Stone, Christopher, 2014. ‘False Economies – unpacking public sector efficiency’.

20 – Plan, promise or accountability tool. What role does your Council Plan play?

I am always interested in documents called ‘plan’. Add ‘strategic’ and you really have my attention. I suppose it all depends on definition of a plan. Here are a few of my thoughts to add to the posts on planning by Lancing Farrell (posts 11 and 12).

I take a plan to mean a document containing your intended actions to achieve an outcome. If circumstances change, the plan will need to change accordingly. It is a mechanism for a group of people to come to a common understanding of what they are going to do and it helps communicate that to others. It guides decision making and the allocation of resources. It is a reference when you need to confirm the direction you want to go in. You probably have your own definition.

In local government, however, plans tend to take on other roles. They become public promises about actions to be taken and the objectives that will be achieved. It is the yardstick to measure the performance of the Council and the organisation and hold them accountable – have they kept their promises? Politicians keeping their promises has become a bit of an obsession in Australia. The Council Plan is the main document that fulfils that purpose in Victorian local government.

Actions from the Council Plan ‘cascade’ into department work plans and the performance plans of individuals, who are then measured on how well they achieve them. Accountability for delivering the plan – implementing the actions and producing the outputs – is then embedded. But what if circumstances change?   What if the plan you started with is no longer a good one? It does happen. As Keynes is reported to have said, “When the facts change, I change my mind. What do you do, sir?” Unfortunately, in local government, changing your mind about your plan is often seen as breaking promises or avoiding accountability.

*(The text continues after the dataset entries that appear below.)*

Predictions of a model fitted to DFT for real and hypothetical materials (not calculations).

formula, space group, functional, estimated band gap [eV]
triclinic Ca3IrO6, "P-1, no. 2", ML-DFT (r2SCAN), 0.87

crystal  space group  case  theory  remark  charge-state transition level (+/0) referenced to the VBM [eV]
Ca6HfS8  Fm-3m  S vacancy  ML-DD-RSH-CAM  further charges may be stable  3.4
Ba1 O3 Ti1  C222$_{1}$  hydrogen interstitial  ML-DD-RSH-CAM  further charges may be stable  4.1
Hg1 Mg1 Se2  P3m1  hydrogen interstitial  ML-r2SCAN+rVV10 with HSE06 band edges  further charges may be stable  1.2
Sr2GaTaO6  I4/m  F on O's site  ML-r2SCAN with HSE06 band edges  further charges may be stable  4.8
Ge2 Hf2 Ir1 Rh1  Pm  vacant iridium site  ML-r2SCAN with HSE06 band edges  further charges may be stable  1.1
Ge1 In1 Se1  R$\bar{3}$m  chlorine-for-selenium substitution  ML-HSE  further charges may be stable  0.8
Al1 O6 Y3  Ia$\bar{3}$  vacant yttrium site  ML-r2SCAN with HSE06 band edges  further charges may be stable  1.1
Cs1 Ge1 Rh1 S2 Se2  R3  chromium-for-germanium substitution  ML-r2SCAN with HSE06 band edges  further charges may be stable  0.4
S4 Sr1 Y2  Pnma  fluorine-for-sulfur substitution  ML-r2SCAN with HSE06 band edges  further charges may be stable  2.7
O4 Si1 Zn2  P$\bar{1}$  vacant zinc site  ML-HSE  further charges may be stable  0.6
Cu1 Ga1 Se3 Zn1  Cm  aluminum-for-zinc substitution  ML-DD-RSH-CAM  further charges may be stable  1.7
Ag1 In1 Se3 Zn1  Cm  hydrogen interstitial  ML-r2SCAN+rVV10 with HSE06 band edges  further charges may be stable  0.9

A fitted model's guesses for possibly hypothetical materials (not calculations).

Formula, Space group, Case, Functional, Remark, Result
CuMgF6, No. 148, -, ML-r²SCAN and HSE06, -, static relative permittivity 6.44
Nb, P63/mmc, dilute Ru solute, ML-r²SCAN, -, enthalpy of dissolution of the solute from its elemental form -0.61 eV
KSb3O8, Cmcm, N on O's site, ML-r²SCAN with HSE06 band edges, further charges may be stable, trap level Et − Ev (0/-1) 2.38 eV
"Cd0.4375Hg0.5625S/In0.375Al0.625As0.75P0.25 heterostructure, (001) orientation, at the in-plane lattice constant of Hg0.6875Zn0.3125Se", -, -, ML-HSE06 + spin-orbit coupling, this method failed a lab check, valence band discontinuity ΔEv (positive if higher in Hg0.5625Cd0.4375S) -0.56 eV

ML estimates for real and hypothetical materials.

We ran ML-HSE06 on a learned potential's paths on interstitial sulfur (S_i) diffusion in RbCoZrS3 in P2_1/m, no. 11 (path: the easiest) and found that its migration barrier is 0.80 eV.

When F-43m Li2AgSb(110) on F-43m BP(100), fit 2 is calculated with ML-r2SCAN+rVV10 (remark: this method failed a lab check), the work of separation is 1.64 J/m².

We ran ML-r2SCAN on amorphous Ni59Al28Mg13 oxide (remark: a learned potential made the glass) and found that its static dielectric constant is 10.8.

When BaZr0.25Ti0.75O3/BaZr0.5Sn0.5O3 on SrHf0.75Ti0.25O3(001) is calculated with an ML model of a dielectric-dependent hybrid+SOC (remark: this method failed a lab check), the hole barrier from the first layer into the second is 0.61 eV.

{"formula": "FrSrCrCl6", "sg": "C2, monoclinic", "xc": "ML-r²SCAN+U+rVV10 shifted to the HSE06 gap", "estimated E_onset − Eg [eV]": 0.09}
{"formula": "Zn3CdGeSe4O3", "sg": "P21/c, monoclinic", "xc": "ML-r²SCAN+rVV10 shifted to the HSE06 gap", "estimated E_onset − Eg [eV]": 0.16}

This is a simplistic view of the world. Sometimes the plan needs to change in order for the same outcomes to be achieved. When the outcomes start to change all the time without a process to ensure it is what the community wants, it probably is an accountability problem. I have observed councils sticking to plans and implementing actions that everyone knows are no longer relevant, but they continue to be implemented because ‘we said that we would’. Often this happens because lead time to get an action into the plan has made it obsolete or another more relevant opportunity for action has emerged.

The emergence of a new and better way to achieve the same outcome can be the most difficult to deal with. The Council Plan is not readily amended and the amendment process is public, which opens the door to accusations of breaking promises. It is difficult for a council to take risks in producing value for the community if those risks are to be embodied in the Council Plan. There is usually a process to double check on the ‘doability’ of any actions proposed for the Council Plan – unless we are sure we can do it, it often doesn’t get included. Imagine a business only planning to do the things that it already knows it can do.

The risk is that the plan becomes a controlling document full of risk-free and relatively easily achieved actions.

Is there a solution? The flexibility of a plan to effectively guide action in achieving outcomes must be balanced against the public demand for accountability from their elected representatives and the council. The planning structure and the process to develop and review plans is probably the key. At the moment a lot rides on the Council Plan. In the absence of lesser organisational plans that capture actions and accountabilities of the organisation, they are being incorporated into the City Plan, which is essentially the plan made by the councillors for their term in office. As such, it necessarily has a political focus.

A better planning process, which is possible within the legislated planning framework, would seem to be the answer.